### WORK ITEM
When the line containing "Ta2W2CN3 [Cmm2], Hf_W" is found in the data below, copy it and each line after it through the line containing "0.576 states/eV per atom", exactly and with no others.

[Stored data]
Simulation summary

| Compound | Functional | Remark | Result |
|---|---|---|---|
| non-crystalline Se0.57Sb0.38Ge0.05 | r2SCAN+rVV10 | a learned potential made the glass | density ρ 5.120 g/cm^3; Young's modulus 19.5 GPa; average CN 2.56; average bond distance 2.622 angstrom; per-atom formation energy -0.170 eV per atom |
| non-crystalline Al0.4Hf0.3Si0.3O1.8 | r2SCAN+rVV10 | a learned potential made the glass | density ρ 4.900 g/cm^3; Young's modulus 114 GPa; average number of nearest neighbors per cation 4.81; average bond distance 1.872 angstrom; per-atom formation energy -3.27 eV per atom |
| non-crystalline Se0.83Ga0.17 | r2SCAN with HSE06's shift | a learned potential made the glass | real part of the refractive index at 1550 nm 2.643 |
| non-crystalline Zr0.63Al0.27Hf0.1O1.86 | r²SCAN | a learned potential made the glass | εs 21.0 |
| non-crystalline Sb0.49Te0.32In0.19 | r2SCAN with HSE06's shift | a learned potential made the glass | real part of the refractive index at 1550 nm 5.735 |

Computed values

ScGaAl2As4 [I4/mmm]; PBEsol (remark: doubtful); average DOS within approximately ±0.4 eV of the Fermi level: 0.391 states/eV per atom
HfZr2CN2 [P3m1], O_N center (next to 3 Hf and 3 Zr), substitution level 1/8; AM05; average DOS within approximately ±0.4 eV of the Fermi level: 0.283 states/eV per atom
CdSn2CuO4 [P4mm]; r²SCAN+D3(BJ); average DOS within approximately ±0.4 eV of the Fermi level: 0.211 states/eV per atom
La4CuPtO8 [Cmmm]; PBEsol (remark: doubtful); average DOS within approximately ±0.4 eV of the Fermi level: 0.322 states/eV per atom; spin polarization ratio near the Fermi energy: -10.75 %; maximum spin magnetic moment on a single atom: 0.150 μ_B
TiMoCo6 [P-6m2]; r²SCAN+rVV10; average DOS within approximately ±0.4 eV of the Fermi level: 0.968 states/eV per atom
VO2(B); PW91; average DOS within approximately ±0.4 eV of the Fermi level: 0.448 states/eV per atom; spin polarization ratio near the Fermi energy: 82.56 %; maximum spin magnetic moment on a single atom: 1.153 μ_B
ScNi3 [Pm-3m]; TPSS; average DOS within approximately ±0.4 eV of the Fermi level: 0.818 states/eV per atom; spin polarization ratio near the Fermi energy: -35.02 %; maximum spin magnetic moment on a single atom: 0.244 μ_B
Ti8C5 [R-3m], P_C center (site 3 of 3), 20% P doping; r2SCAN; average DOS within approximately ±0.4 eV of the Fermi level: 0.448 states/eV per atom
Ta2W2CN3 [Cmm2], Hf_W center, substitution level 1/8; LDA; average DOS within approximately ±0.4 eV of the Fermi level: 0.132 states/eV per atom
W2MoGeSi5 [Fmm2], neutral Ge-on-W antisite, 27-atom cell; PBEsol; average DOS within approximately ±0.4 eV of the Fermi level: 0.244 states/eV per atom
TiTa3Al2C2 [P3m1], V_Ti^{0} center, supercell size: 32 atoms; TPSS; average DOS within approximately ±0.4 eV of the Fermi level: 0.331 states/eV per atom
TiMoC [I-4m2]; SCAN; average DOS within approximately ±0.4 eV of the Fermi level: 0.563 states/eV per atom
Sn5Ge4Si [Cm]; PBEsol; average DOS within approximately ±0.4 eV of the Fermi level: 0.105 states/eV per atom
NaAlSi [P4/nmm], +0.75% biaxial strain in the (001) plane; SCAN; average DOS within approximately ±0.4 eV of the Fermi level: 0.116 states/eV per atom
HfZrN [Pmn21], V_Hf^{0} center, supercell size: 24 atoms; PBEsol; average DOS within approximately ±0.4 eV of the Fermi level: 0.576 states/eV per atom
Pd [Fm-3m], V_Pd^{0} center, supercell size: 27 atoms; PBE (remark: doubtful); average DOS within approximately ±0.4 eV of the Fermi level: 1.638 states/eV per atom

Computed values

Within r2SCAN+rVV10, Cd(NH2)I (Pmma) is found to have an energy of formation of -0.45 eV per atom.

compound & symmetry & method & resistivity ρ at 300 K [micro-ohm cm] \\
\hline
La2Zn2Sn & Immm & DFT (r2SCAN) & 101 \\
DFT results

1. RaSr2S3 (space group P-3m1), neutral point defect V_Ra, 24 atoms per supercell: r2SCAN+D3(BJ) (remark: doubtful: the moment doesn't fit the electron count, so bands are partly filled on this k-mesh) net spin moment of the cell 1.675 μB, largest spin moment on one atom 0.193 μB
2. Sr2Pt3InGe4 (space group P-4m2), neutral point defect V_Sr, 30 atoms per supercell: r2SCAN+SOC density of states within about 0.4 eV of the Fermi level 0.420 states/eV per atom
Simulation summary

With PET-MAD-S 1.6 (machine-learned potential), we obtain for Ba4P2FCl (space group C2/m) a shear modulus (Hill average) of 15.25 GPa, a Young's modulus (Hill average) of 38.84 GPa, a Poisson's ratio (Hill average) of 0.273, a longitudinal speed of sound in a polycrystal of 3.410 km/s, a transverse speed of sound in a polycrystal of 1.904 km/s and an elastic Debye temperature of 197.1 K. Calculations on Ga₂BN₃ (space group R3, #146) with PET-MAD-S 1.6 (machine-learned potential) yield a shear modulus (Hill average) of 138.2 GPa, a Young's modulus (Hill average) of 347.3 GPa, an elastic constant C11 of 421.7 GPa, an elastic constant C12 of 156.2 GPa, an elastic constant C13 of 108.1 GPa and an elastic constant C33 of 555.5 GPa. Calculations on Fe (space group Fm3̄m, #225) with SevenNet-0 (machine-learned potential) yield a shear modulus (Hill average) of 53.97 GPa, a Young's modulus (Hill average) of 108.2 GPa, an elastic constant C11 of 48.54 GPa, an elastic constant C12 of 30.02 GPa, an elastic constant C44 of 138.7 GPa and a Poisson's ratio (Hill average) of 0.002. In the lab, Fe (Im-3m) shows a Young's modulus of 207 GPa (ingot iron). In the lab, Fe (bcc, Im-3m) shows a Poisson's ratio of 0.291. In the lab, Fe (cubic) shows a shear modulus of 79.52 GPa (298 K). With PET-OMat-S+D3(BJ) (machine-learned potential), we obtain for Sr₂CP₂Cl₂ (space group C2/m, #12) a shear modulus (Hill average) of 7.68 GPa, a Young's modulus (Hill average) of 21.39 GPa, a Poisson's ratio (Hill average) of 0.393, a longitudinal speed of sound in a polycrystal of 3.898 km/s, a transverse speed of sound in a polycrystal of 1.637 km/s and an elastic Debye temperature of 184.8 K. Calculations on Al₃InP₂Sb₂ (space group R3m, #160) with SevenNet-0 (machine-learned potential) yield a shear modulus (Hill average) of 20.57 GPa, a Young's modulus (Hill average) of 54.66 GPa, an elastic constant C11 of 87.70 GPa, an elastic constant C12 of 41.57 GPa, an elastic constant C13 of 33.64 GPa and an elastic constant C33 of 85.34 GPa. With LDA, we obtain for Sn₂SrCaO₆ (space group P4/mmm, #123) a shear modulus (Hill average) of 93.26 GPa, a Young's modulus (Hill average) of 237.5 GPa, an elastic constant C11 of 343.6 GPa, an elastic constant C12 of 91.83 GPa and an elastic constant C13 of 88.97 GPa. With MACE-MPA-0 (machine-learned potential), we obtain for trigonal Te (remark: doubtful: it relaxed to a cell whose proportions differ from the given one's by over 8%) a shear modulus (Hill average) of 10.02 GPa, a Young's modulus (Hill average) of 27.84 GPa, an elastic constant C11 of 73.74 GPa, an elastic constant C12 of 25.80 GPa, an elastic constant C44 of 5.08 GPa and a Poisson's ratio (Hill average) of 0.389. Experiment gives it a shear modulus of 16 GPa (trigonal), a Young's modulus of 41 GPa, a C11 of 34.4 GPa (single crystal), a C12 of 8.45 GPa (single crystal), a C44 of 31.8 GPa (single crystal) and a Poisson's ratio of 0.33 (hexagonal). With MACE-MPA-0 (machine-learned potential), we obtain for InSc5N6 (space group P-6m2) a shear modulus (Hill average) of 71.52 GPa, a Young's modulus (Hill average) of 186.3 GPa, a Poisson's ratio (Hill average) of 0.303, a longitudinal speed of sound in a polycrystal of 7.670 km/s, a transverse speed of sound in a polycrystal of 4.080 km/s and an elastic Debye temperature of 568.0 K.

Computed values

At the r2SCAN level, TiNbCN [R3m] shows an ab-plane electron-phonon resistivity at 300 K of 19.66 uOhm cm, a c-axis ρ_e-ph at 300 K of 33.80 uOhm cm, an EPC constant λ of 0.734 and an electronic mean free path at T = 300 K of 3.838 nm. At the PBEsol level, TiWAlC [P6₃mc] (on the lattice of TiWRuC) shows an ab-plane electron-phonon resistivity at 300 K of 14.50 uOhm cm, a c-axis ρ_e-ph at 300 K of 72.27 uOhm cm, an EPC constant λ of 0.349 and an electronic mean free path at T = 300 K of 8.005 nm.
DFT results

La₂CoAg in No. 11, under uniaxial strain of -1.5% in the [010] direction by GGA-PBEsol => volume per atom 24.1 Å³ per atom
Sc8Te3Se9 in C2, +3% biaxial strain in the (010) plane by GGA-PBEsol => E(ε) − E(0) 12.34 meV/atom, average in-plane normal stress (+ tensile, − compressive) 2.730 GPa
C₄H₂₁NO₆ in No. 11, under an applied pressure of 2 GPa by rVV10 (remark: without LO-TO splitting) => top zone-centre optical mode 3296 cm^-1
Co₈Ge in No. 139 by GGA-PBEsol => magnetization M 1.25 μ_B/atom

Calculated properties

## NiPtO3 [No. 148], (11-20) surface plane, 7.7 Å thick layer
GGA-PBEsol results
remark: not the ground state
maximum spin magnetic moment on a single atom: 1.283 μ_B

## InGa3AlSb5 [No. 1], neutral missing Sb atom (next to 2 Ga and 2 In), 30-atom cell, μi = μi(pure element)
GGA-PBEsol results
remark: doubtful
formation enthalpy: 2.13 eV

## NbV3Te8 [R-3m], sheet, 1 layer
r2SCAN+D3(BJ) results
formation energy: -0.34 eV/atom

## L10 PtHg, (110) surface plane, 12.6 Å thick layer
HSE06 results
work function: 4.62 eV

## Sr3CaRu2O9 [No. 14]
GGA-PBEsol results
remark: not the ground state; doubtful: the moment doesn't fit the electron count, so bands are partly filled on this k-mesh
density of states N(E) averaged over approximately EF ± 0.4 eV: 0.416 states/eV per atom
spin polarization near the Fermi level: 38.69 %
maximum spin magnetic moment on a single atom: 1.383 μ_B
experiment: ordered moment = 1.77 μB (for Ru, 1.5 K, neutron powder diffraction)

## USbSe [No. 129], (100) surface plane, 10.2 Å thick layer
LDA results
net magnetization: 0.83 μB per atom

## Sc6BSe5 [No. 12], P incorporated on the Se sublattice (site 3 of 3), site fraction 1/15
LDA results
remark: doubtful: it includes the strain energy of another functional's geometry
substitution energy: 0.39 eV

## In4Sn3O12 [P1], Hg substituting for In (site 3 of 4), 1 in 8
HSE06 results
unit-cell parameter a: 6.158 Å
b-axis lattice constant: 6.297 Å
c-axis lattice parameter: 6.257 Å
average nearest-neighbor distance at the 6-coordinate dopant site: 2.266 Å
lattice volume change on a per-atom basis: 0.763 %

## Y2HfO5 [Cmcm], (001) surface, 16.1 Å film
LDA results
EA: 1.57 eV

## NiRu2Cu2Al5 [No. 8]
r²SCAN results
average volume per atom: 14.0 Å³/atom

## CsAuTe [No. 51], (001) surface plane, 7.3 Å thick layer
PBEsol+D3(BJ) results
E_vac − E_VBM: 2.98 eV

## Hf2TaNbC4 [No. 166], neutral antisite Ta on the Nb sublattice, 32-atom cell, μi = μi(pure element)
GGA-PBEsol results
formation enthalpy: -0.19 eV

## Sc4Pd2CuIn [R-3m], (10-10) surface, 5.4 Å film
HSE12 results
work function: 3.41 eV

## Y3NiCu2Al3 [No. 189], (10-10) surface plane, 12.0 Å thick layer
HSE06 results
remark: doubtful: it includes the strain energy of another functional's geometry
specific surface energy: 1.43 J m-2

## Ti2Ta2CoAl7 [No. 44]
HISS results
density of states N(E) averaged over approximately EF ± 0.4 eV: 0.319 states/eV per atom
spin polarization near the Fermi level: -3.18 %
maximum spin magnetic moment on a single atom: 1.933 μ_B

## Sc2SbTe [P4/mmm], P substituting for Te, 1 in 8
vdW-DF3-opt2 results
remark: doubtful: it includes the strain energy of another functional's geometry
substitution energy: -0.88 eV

### PROBLEM SOLUTION
Ta2W2CN3 [Cmm2], Hf_W center, substitution level 1/8; LDA; average DOS within approximately ±0.4 eV of the Fermi level: 0.132 states/eV per atom
W2MoGeSi5 [Fmm2], neutral Ge-on-W antisite, 27-atom cell; PBEsol; average DOS within approximately ±0.4 eV of the Fermi level: 0.244 states/eV per atom
TiTa3Al2C2 [P3m1], V_Ti^{0} center, supercell size: 32 atoms; TPSS; average DOS within approximately ±0.4 eV of the Fermi level: 0.331 states/eV per atom
TiMoC [I-4m2]; SCAN; average DOS within approximately ±0.4 eV of the Fermi level: 0.563 states/eV per atom
Sn5Ge4Si [Cm]; PBEsol; average DOS within approximately ±0.4 eV of the Fermi level: 0.105 states/eV per atom
NaAlSi [P4/nmm], +0.75% biaxial strain in the (001) plane; SCAN; average DOS within approximately ±0.4 eV of the Fermi level: 0.116 states/eV per atom
HfZrN [Pmn21], V_Hf^{0} center, supercell size: 24 atoms; PBEsol; average DOS within approximately ±0.4 eV of the Fermi level: 0.576 states/eV per atom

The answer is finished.